Tens of thousands of people joined a march in the Chadian capital of N'Djamena on Saturday in support of the country's troops leaving for Nigeria and Cameroon to fight Islamist group Boko Haram. Demonstrators waved the national flag and chanted, in both French and Arabic: "Kick the forces of evil out of territory!"
The thousands of Chadian troops received a warm welcome as they crossed the border into Cameroon's Far North region, which has suffered constant attacks by the Islamists.
Bringing with them some 400 vehicles, which includes dozens of tanks according to German news agency DPA, Chadian soldiers could be key to reversing gains made by Boko Haram in the region. Well-trained in desert combat, Chadian forces played an important role in helping the French defeat Islamist extremists who took over northern Mali in 2013.

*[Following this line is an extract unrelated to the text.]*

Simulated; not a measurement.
{"formula": "RbTlCo2Br6", "space_group": "C2/c", "property": "orbital make-up of the electronic states", "method": {"name": "r²SCAN+U+rVV10 (U = 2.3 eV on Co), with Löwdin's projections of the states", "program": "our DFT code", "known_error": "In our tests on eleven compounds of Cr to Ni, VASP's U, which acts on other orbitals than our DFT code's, gave the d states 1 to 9 points more of the valence edge, in one made the lowest empty state another band's, and moved the d states' centre up by up to 0.4 eV and the anion's p down by up to 0.6 in the five where those were compared, while another choice of orbitals often changes a share by 10 to 60% of itself."}, "notes": ["Our DFT code projects the states on free atoms' orbitals, made orthogonal by Löwdin's method, and our own script averages over energy, so counts and shares are approximate.", "A shell's centre is the mean energy of the middle 80% of its filled states, over all its element's atoms, and its marks are the means around their 10% and 90% points. Its count includes its share of the bonds, so a formally empty shell has one too.", "Energies are from the valence-band top, and states are counted down to −12 eV, or −17 for Rb 4p, Tl 6s, Tl 6p and Br 4p. A shell may have gaps between its marks, so its centre is a mean and needn't be a level. Weight in a distant band can pull a mark far out, and the centre too.", "The U lowers the filled states of the shell that it acts on and raises the empty ones, so these figures depend on its size.", "The shares of the highest filled and the lowest empty state are means over any states that are degenerate with them. Those within 0.3 eV can differ, since a flatter band nearby can outweigh that state.", "The rest of the states lies in shells that aren't named, such as most elements' outer s, or in no orbital, as between the atoms. Most metals' empty p shells aren't projected on, so their neighbours' counts and shares take in part of that weight.", "These states are calculated without spin–orbit coupling, which would split Br 4p, Rb 4p and Tl 6p.", "The remaining notes are on the crystal's structure and ground state.", "In our tests on five chlorides and bromides, the gap in r²SCAN with a U was up to 1.5 eV too narrow.", "r²SCAN+U+rVV10 can choose the wrong magnetic order, or give one to a crystal that really has none."], "caution": "The crystal's structure or ground state is in some doubt; see the notes after the results.", "structure": {"cell": {"a": 14.764, "b": 12.387, "c": 7.575, "beta": 109.05}, "sites": [["Rb", "4e", 0, 0.1987, 0.25], ["Tl", "4e", 0, 0.6422, 0.25], ["Co", "8f", 0.2161, 0.0806, 0.7408], ["Br", "8f", 0.1142, 0.4341, 0.1705], ["Br", "8f", 0.1328, 0.0361, -0.0304], ["Br", "8f", 0.1813, 0.2647, 0.6631]], "relaxed_in": "r²SCAN+U+rVV10 (U = 2.3 eV on Co)", "starting_structure": "a calculated one from the Alexandria database"}, "values": {"filled_shells": {"Rb 4p": {"electrons_per_atom": 6.0, "centre_eV": -10.24, "lower_mark_eV": -10.3, "upper_mark_eV": -10.2}, "Tl 6s": {"electrons_per_atom": 1.9, "centre_eV": -3.53, "lower_mark_eV": -5.1, "upper_mark_eV": -0.2}, "Tl 6p": {"electrons_per_atom": 0.9, "centre_eV": null, "lower_mark_eV": null, "upper_mark_eV": -1.3}, "Co 3d": {"electrons_per_atom": 7.3, "centre_eV": -3.97, "lower_mark_eV": -5.5, "upper_mark_eV": -1.5}, "Br 4p": {"electrons_per_atom": 5.5, "centre_eV": -2.26, "lower_mark_eV": -4.3, "upper_mark_eV": -1.0}}, "shares_within_0.3_eV_of_the_valence_band_top_percent": {"Br 4p": 70, "Tl 6s": 24, "Co 3d": 5, "Tl 6p": 1, "the rest": 1}, "shares_within_0.3_eV_of_the_conduction_band_bottom_percent": {"Co 3d": 84, "Br 4p": 10, "Tl 6p": 1, "the rest": 5}, "shares_of_the_highest_filled_state_percent": {"Br 4p": 69, "Tl 6s": 24, "Co 3d": 6, "the rest": 1}, "shares_of_the_lowest_empty_state_percent": {"Co 3d": 81, "Br 4p": 10, "Tl 6p": 2, "the rest": 6}}, "ground_state": {"method": "r²SCAN+U+rVV10", "program": "our DFT code", "energy_above_hull_meV_per_atom": 56, "magnetic_order": "antiferromagnetic"}, "notes_on_the_results": {"notes": ["Part of Tl 6p lies far down, among the s bands, which pull its lower mark down to −14.4 eV, and can pull its centre too, which comes out at −4.60 eV, so neither is given as a value.", "The highest energy at which Rb 4p holds most of the states is −10.17 eV, and the next band begins 0.05 eV above that.", "The remaining notes are on the crystal's structure and ground state.", "The crystal's relaxation moved far from the starting structure.", "The electrons with a U may settle in several states, and this is the lowest that a search found in this cell."]}, "run_times": {"this_property": ["Our DFT code, r²SCAN+U+rVV10 single point with density of states (40 atoms, 36 k-points, 160-point k-mesh for the density of states, spin-polarised): 5.1 min on 16 vCPUs (Intel Xeon)."]}}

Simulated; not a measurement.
{"formula": "Ni(O2)Cl", "space_group": "P-1", "property": "relaxed structure and formation energy", "method": {"name": "r²SCAN+U+rVV10 (U = 2.4 eV on Ni)", "program": "dft", "known_error": "On oxides and halides with a U in our tests, it missed measured formation enthalpies by 0.03 eV per atom and volumes by 2% on average. Its competing phases and elements may have used any of our builds. Put on one zero, their energies agreed within 0.13 meV per atom in nine of ten, but about one magnetic run in fifty ended in another state."}, "notes": ["A learned potential took the relaxation's first steps, and DFT finished it. No distortion of lower symmetry was looked for, except any that an order of spins or orbitals brings, so the crystal may be unstable against one.", "The hull is built from a list of measured and predicted phases of these elements, in the same method. Most of those were relaxed by a learned potential and then loosely by DFT, which in a few left the potential's cell as it was.", "The energies of the metals with a U, and of O₂, F₂ and Cl₂, each have a shift that is fitted to measured formation enthalpies.", "The states at the Fermi level are averaged over about 0.1 eV.", "A label such as O1 counts that element's sites, in the structure's order.", "The formation energy is relative to Ni's fitted energy, Cl₂'s fitted energy and O₂'s fitted energy.", "Our list of phases has no other structure of this formula, so none was compared.", "r²SCAN+U+rVV10 can choose the wrong magnetic order, or give one to a crystal that really has none."], "caution": "Some of these results are doubtful; see the notes after them.", "values": {"formation_energy_eV_per_atom": -0.54, "energy_above_hull_meV_per_atom": 159, "band_gap_eV": 0.0, "states_at_fermi_level_per_eV_per_atom": 0.36, "unenhanced_sommerfeld_coefficient_mJ_per_K2_per_mol_of_atoms": 0.85, "density_g_per_cm3": 3.68, "volume_Å3_per_atom": 14.23, "magnetic_order": "ferromagnetic", "kind_of_order_is_decided_in_this_method": false, "net_moment_μB_per_formula_unit": 1.0, "dimensions_of_bonding": 2, "is_polar": false, "nearest_neighbours_Å": {"O–O": 1.31, "Ni–O": 1.96, "Ni–Cl": 2.38}, "neighbours": {"Ni": "3 O (1 at 1.96, 1 at 2.00 and 1 at 2.01 Å) and 3 Cl (1 at 2.38, 1 at 2.39 and 1 at 2.43 Å) [NiO₃Cl₃ octahedron, angles 76 to 100°]", "Cl": "3 Ni (1 at 2.38, 1 at 2.39 and 1 at 2.43 Å)", "O1": "1 O at 1.31 Å and 2 Ni at 2.00 and 2.01 Å", "O2": "1 O at 1.31 Å and 1 Ni at 1.96 Å (O–O–Ni 117°)"}, "shortest_distances_of_other_pairs_Å": {"Ni–Ni": 3.16}, "lowest_mixture_of_other_formulas": [{"formula": "NiCl2", "space_group": "R-3m", "share_of_atoms": 0.375, "formation_energy_eV_per_atom": -1.039, "structure_is_from": "the Materials Project"}, {"formula": "O2", "share_of_atoms": 0.357}, {"formula": "Ni7O8", "space_group": "Fm-3m", "share_of_atoms": 0.268, "formation_energy_eV_per_atom": -1.155, "structure_is_from": "our own calculations"}], "energy_above_that_mixture_meV_per_atom": 159}, "structure": {"cell": {"a": 3.662, "b": 6.003, "c": 5.896, "alpha": 116.78, "beta": 98.38, "gamma": 91.62}, "sites": [["Ni", "2i", 0.22, 0.0029, 0.2531], ["Cl", "2i", 0.2119, 0.7585, 0.4772], ["O", "2i", 0.2117, 0.1813, 0.0363], ["O", "2i", 0.4771, 0.745, 1.0072]], "relaxed_in": "r²SCAN+U+rVV10 (U = 2.4 eV on Ni)", "before_relaxation": {"source": "a calculated one from the Alexandria database", "space_group": "P-1", "cell": {"a": 3.744, "b": 6.15, "c": 6.336, "alpha": 116.79, "beta": 101.22, "gamma": 90.62}, "sites": [["Ni", "2i", 0.1949, 0.0216, 0.2761], ["Cl", "2i", 0.2155, 0.7563, 0.4638], ["O", "2i", 0.2522, 0.1471, 0.0152], ["O", "2i", 0.414, 0.792, 0.9932]]}}, "notes_on_the_results": {"notes": ["Through its 3 Cl and 3 O, Ni shares edges with 3 Ni, and corners with 2 Ni (Ni–Cl–Ni 99°).", "The strongest bonds, judged by their lengths, form layers, and the shortest contact between those is O–O at 2.91 Å.", "The magnetic order is undecided, since the lowest states are too close to rank with confidence.", "Occupations of the d shells' natural orbitals, out of 1 for each spin, with U = 2.4 eV on Ni: Ni, majority 1.00, 0.99 × 2, 0.97, 0.96 and minority 1.00 × 2, 0.99, 0.22, 0.19.", "The electrons with a U may settle in several states, and this is the lowest that a search found in this cell.", "The crystal's O₂ or O₃ groups have unpaired electrons, which r²SCAN+U+rVV10 spreads into a band. The superoxides of K, Rb and Cs are really insulators (Kováčik et al., 2012, arXiv:1206.1423), and this crystal may well be one too."]}, "run_times": {"relaxation_and_ground_state": ["The learned potential PET-OMat, first guess at the structure, which DFT may not use (8 atoms): 8 s on 4 vCPUs (AMD EPYC).", "r²SCAN+U+rVV10 single point, 5 runs (8 atoms): from 9 s (45 k-points, spin-polarised, light settings) to 24 s (80 k-points, spin-polarised) on 4 vCPUs (Intel Xeon), summing to 88 s.", "r²SCAN+U+rVV10 single point, 35 runs (spin-polarised): from 8 s (16 atoms, 100 k-points, light settings) to 28 s (8 atoms, 270 k-points, light settings) on 16 vCPUs, summing to 8.7 min.", "r²SCAN+U+rVV10 search for the lowest filling of the orbitals, 2 runs (8 atoms, spin-polarised, light settings): 21 s (36 k-points) and 71 s (24 k-points) on 4 vCPUs (Intel Xeon).", "r²SCAN+U+rVV10 relaxation, 11 runs (spin-polarised): from 18 s (16 atoms, 90 k-points, 2 steps) to 1.8 min (8 atoms, 832 k-points, 4 steps) on 16 vCPUs, summing to 8.4 min.", "r²SCAN+U+rVV10 single point with band energies, 2 runs (8 atoms, 832 k-points, spin-polarised): 36 s (bands at 60 k-points) and 81 s (bands at 1,024 k-points) on 16 vCPUs (Intel Xeon).", "Together these used 5.3 vCPU-hours."]}}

"We answered the call of (Cameroon's) President Paul Biya. We cannot remain indifferent to what happens to our neighbors," Chadian President Idriss Deby said in a statement.
Cameroon said this week it had killed 143 Boko Haram fighters in what it described as its greatest victory over the jihadist group thus far. The group launched a full-scale attack on the strategic town of Baga earlier this month. Baga stands on the banks of Lake Chad, which straddles the borders of Niger, Nigeria, Chad, and Cameroon.
While Cameroon welcomed its neighbor's assistance, the reaction from Nigeria, where Boko Haram killed thousands last year alone, was more reserved in its support for the Chadian mission. "All support for our operations will be welcome, but it must conform with our ongoing operations," a Nigerian army spokesman told AFP news agency.
Boko Haram seeks to establish an Islamic state in Africa. Raids, massacres, and suicide bomb attacks perpetrated by the jihadists have claimed at least 13,000 lives and displaced an estimated 1.5 million.